On one of my walks through the woods near our home, I found this branch lying on the woodland floor and became fascinated by the way lichen had started to grow on the bark. There is a subtle pale greenish-blue color to lichen and I tried to capture this unique shade in my illustration. I'm fascinated by rotting tree stumps and fallen trees, I like to see how the once-solid wood has decayed and crumbled, becoming part of the earth from whence it grew. There are many interesting tones and textures to explore, and as an artist, subjects like this have been a favorite of mine to paint.
I painted this chickadee illustration in my sketchbook from birds that visit my winter bird feeder. The feeder hangs just outside my studio window so I can sit quietly with a sketchbook on my lap and draw birds as they appear. If I don't move too quickly, they are not too bothered by my presence and seem to realize that there is a glass window between us so come and go as they please.
This was one of the sketchbook drawings I did and formed the basis for my painting above. Along with chickadees come Tufted Titmice, White-breasted Nuthatches, Downy Woodpeckers, Red-bellied Woodpeckers, Cardinals, House Finches, House Sparrows, White-throated Sparrows, Song Sparrows, Juncos, Starlings, Mourning Doves et al - quite a list of them! Occasionally there are also White-crowned Sparrows and other birds that are not so commonly seen around here. All this activity invariably brings predators - most often seen are Coopers Hawks but also Sharp-shinned and Red-shouldered Hawks - Jays are usually the first to give warning calls.

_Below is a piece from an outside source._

First-principles data

Calculations on Ba3Ti3O6(BO3)2 (space group P31m) with r²SCAN yield a calculated energy band gap of 3.04 eV. With rev-vdW-DF2, we obtain for moncheite (PtTe2) a formation enthalpy of -0.38 eV per atom. As measured, PtTe2 (P-3m1) has a formation enthalpy of -14 kcal/mol (298 K). With QSGW with the vertex, we obtain for zinc-blende BP (space group F-43m) a bandgap E_g (QSGW + vertex) of 2.25 eV and a lowest direct QP bandgap (QSGW incl. vertex correction) of 4.61 eV. Measurements on it find a band gap of 2.1 eV (indirect). Measurements on BP (F-43m) find a smallest direct gap of 4.25 eV (film, photo- and electroreflectance). With an independent-particle absorption spectrum (r²SCAN, shifted to HSE06's gap), we obtain for BaSrS2 (space group R-3m) (gap: HSE06, wavelength: 589, thickness: 500) a calculated optical absorption edge minus bandgap of 0.33 eV, a spread in the absorption edge across light polarizations of 0.01 eV, an absorption coefficient at 589 nm of 0.00 per μm, a theoretical maximum solar cell efficiency for a film 500 nm thick of 0.9 %, a n(589 nm) of 2.17 and a 589 nm birefringence of 0.006. With r²SCAN+D4, we obtain for TeIBr (space group P21/m) a theoretical density of 5.22 g cm⁻³ and an energy relative to competing phases of 58 meV/atom. Calculations on SrLaSb (space group I4/mmm) with r²SCAN+rVV10 yield an atomic volume of 34.3 Å3/atom. Calculations on NaZrTcH6 (space group R-3m) with r²SCAN yield a theoretical density of 4.41 g cm⁻³, an energy relative to competing phases of 6 meV/atom and a cohesive energy of 3.42 eV per atom. Calculations on Au3NbTe4 (space group P-43m) with r²SCAN yield a theoretical density of 8.01 g cm⁻³, an energy relative to competing phases of -41 meV/atom and a cohesive energy of 3.52 eV per atom. Calculations on LiMg2Pt2 (space group Immm) with PBEsol, harmonic yield a lowest Γ-point optical phonon frequency (PBEsol, negative if imaginary) of 75 cm-1, a GGA-PBEsol frequency of the top Gamma-point phonon excluding the LO shift of 542 cm-1, a PBEsol-calculated frequency of the lowest-lying cell-doubling phonon (negative for an unstable mode) of 15 cm-1, a GGA-PBEsol frequency of the leading phonon instability (negative, 0 if absent) of 0 cm-1, a maximum lattice vibrational frequency at the PBEsol level of 551 cm-1 and an average phonon wavenumber in GGA-PBEsol of 203 cm-1. With Boltzmann equation in PET-MAD, on a structure that the potential relaxed and DFT didn't, we obtain for Li3LuAs2 (space group P-3m1) (temperature: 300) a relative weight of the Wigner coherence term in κ_lat at 300 K (BTE with an ML interatomic potential) of 4 %, a 4-phonon scattering normalised by total scattering for heat-transporting modes at 300 K (phonon Boltzmann equation, MLFF) of 11 % and a phonon mean free path at which the normalized cumulative κ_L reaches 0.5 (BTE with an MLFF, T = 300 K) of 57.8 nm. With vdW-DF-cx, we obtain for Bi3TeI (space group R3m) a net magnetic moment μ of 0.00 μB per atom. Calculations on RhTe6I3 (space group R-3c) with r²SCAN+D4 yield an electron effective mass of 0.34 m_e. Calculations on CsIO3 (space group I-43m) with r²SCAN+rVV10 yield a theoretical density of 5.18 g cm⁻³, an energy relative to competing phases of -85 meV/atom and a cohesive energy of 3.24 eV per atom. Experimentally, CsIO3 (phase not stated) has a density of 4.85 g/cm³ (298 K). With HSE06, on the structure from r²SCAN+rVV10, we obtain for Ba2ZrTiS6 (space group I4/m) a high-frequency dielectric constant (HSE06) of 9.56. With r²SCAN, we obtain for CsBrCl4 (space group C2/m) a calculated minimum direct energy gap of 2.61 eV. Calculations on Li6PCl3 (space group P3m1) with GGA-PBE yield a formation enthalpy of -1.37 eV per atom.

All through the fall and now well into winter I have been watching vultures overhead. I see them most times that I go to the reserve but frankly they can be see anywhere and at any time around here. Turkey Vultures are slightly more commonly seen than Black Vultures so I tend to do more drawings of them. Here, however is a pen and ink drawing of a Black Vulture gliding away.
After much looking at vultures in the field, I first draw them using a pencil in my sketchbook then do them again in ink. When the ink is dry, I erase the pencil lines. This Turkey Vulture was the first one I did in this series.
I did these two in slightly more detail (and larger) trying to be aware of the shades on the actual birds since using ink, you only have one color to work with. Various ways of cross-hatching create greys and one can modulate form this way. It is an interesting way to work and I used to do a lot of this kind of work.
These birds are the perfect subject for the medium of pen and ink as they are mostly shades of black and white (only Turkey Vultures have a bit of color with their red heads and legs) so it was a very enjoyable exercise.
I kept most of these ink drawings are quite small - about a quarter of a page each in my sketchbook.
Black-crowned Night Herons are sometimes seen in the reserve, usually at dusk when I hear their calls coming down from the evening sky. Here though, the bird is at its roost sight in broad daylight a few miles away on an island on Lake Whetstone. There is an active Great Blue heronery there and night herons can be sometimes seen along with Green-backed Herons. I did this watercolor study in my sketchbook, the size is about 9" x 5".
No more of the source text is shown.